## What is expected:
Starting at the line with "mass density: 9.209 g cm⁻³" and going on through the line with "AsGaInP (space group", reproduce each line in the records below exactly and nothing more.
*** Opening of Input for this task ***
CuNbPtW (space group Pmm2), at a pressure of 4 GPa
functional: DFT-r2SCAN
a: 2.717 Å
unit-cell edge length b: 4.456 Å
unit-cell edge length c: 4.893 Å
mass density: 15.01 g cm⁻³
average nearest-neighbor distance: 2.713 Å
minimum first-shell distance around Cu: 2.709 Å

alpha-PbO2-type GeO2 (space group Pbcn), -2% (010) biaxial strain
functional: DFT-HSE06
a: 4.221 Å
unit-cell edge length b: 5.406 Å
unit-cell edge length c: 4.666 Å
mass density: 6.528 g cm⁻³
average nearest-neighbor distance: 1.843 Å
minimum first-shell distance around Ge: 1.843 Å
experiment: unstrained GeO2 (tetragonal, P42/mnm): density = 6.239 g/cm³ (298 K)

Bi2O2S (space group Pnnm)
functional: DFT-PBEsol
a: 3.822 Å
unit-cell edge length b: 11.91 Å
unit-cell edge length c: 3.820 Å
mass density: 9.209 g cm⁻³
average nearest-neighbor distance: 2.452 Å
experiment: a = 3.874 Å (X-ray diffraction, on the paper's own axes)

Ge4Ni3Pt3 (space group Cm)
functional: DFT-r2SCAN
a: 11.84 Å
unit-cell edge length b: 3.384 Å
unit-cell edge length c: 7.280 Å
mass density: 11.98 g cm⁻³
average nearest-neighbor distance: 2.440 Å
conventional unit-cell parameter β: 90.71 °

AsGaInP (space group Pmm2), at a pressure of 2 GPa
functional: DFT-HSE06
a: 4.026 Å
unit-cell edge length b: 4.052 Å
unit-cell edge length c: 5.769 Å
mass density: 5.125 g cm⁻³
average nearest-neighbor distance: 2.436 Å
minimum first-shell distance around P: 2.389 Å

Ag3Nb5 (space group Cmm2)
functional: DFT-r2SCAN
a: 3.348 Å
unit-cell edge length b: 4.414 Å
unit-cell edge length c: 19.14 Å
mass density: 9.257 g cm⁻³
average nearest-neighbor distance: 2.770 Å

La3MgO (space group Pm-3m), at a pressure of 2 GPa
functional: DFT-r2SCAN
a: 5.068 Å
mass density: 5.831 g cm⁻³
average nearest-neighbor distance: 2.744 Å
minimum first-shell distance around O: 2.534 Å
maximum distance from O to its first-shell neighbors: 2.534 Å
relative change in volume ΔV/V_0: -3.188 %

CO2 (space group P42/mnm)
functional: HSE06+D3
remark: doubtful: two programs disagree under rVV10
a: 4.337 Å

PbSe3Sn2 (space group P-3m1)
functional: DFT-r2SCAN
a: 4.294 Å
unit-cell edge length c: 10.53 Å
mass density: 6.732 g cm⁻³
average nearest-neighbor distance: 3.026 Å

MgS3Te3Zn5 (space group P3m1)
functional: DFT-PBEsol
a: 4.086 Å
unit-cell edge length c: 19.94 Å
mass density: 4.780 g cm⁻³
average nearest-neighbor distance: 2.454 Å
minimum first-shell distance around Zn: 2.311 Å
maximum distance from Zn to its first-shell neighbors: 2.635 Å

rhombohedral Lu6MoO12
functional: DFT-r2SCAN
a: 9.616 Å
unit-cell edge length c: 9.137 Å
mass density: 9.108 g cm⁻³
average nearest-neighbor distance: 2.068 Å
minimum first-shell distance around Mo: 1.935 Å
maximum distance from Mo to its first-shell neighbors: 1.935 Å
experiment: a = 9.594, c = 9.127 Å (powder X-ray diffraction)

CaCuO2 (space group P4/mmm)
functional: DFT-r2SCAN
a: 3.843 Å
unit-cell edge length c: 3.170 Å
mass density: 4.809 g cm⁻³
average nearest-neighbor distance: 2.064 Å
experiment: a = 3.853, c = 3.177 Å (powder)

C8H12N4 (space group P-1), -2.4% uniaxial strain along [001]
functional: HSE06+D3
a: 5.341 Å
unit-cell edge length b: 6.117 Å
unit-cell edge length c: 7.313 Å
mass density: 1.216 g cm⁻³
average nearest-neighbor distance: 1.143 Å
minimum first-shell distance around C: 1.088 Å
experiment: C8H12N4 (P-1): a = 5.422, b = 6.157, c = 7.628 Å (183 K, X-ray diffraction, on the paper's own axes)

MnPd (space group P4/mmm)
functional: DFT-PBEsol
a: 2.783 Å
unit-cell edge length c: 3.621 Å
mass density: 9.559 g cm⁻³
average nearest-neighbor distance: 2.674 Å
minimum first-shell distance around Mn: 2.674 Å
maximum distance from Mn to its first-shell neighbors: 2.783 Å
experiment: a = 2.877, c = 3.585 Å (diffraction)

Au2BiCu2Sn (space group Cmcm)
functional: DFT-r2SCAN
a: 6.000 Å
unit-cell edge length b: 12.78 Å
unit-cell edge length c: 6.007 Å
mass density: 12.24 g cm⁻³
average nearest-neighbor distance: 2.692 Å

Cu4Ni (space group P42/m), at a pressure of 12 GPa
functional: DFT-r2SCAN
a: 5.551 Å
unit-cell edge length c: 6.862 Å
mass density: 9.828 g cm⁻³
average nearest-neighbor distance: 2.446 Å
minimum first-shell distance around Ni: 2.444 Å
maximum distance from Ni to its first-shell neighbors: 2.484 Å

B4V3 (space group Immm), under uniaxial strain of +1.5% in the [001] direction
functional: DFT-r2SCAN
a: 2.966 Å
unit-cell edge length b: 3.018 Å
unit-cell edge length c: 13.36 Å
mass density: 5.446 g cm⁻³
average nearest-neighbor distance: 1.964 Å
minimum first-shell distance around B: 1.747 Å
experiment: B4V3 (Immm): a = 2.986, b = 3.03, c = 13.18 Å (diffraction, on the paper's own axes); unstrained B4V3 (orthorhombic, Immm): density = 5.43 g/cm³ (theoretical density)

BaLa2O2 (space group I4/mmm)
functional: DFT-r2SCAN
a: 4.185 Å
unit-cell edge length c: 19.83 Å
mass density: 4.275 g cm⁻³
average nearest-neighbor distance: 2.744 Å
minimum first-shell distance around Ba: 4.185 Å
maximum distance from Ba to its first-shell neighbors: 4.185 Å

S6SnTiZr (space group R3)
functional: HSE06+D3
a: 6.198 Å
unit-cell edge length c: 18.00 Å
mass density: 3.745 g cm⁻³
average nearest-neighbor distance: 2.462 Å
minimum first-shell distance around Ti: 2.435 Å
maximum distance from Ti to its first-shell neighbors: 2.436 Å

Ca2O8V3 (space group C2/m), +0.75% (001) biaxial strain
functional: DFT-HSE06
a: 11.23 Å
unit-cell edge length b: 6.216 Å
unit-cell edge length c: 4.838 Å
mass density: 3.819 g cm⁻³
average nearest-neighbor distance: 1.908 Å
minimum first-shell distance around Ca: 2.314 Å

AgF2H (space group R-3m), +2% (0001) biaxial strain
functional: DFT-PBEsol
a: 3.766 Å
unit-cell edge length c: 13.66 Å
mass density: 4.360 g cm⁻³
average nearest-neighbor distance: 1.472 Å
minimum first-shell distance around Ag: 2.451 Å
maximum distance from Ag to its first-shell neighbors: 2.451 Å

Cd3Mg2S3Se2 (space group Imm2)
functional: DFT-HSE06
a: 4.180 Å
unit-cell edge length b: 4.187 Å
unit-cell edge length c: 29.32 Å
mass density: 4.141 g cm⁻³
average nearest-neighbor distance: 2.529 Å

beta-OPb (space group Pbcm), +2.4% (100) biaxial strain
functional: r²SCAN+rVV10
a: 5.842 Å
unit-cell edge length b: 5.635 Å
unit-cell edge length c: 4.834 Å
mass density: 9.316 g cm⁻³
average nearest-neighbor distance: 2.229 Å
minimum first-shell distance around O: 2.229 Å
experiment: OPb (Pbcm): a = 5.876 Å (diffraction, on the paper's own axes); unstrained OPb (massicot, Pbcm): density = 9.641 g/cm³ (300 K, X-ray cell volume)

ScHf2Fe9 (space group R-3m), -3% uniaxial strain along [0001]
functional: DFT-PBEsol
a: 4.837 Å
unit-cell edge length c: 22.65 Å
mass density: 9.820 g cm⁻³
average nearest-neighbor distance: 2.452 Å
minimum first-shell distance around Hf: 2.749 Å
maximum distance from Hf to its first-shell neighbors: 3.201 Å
*** Close of Input for this task ***
## Solution to the problem:
mass density: 9.209 g cm⁻³
average nearest-neighbor distance: 2.452 Å
experiment: a = 3.874 Å (X-ray diffraction, on the paper's own axes)

Ge4Ni3Pt3 (space group Cm)
functional: DFT-r2SCAN
a: 11.84 Å
unit-cell edge length b: 3.384 Å
unit-cell edge length c: 7.280 Å
mass density: 11.98 g cm⁻³
average nearest-neighbor distance: 2.440 Å
conventional unit-cell parameter β: 90.71 °

AsGaInP (space group Pmm2), at a pressure of 2 GPa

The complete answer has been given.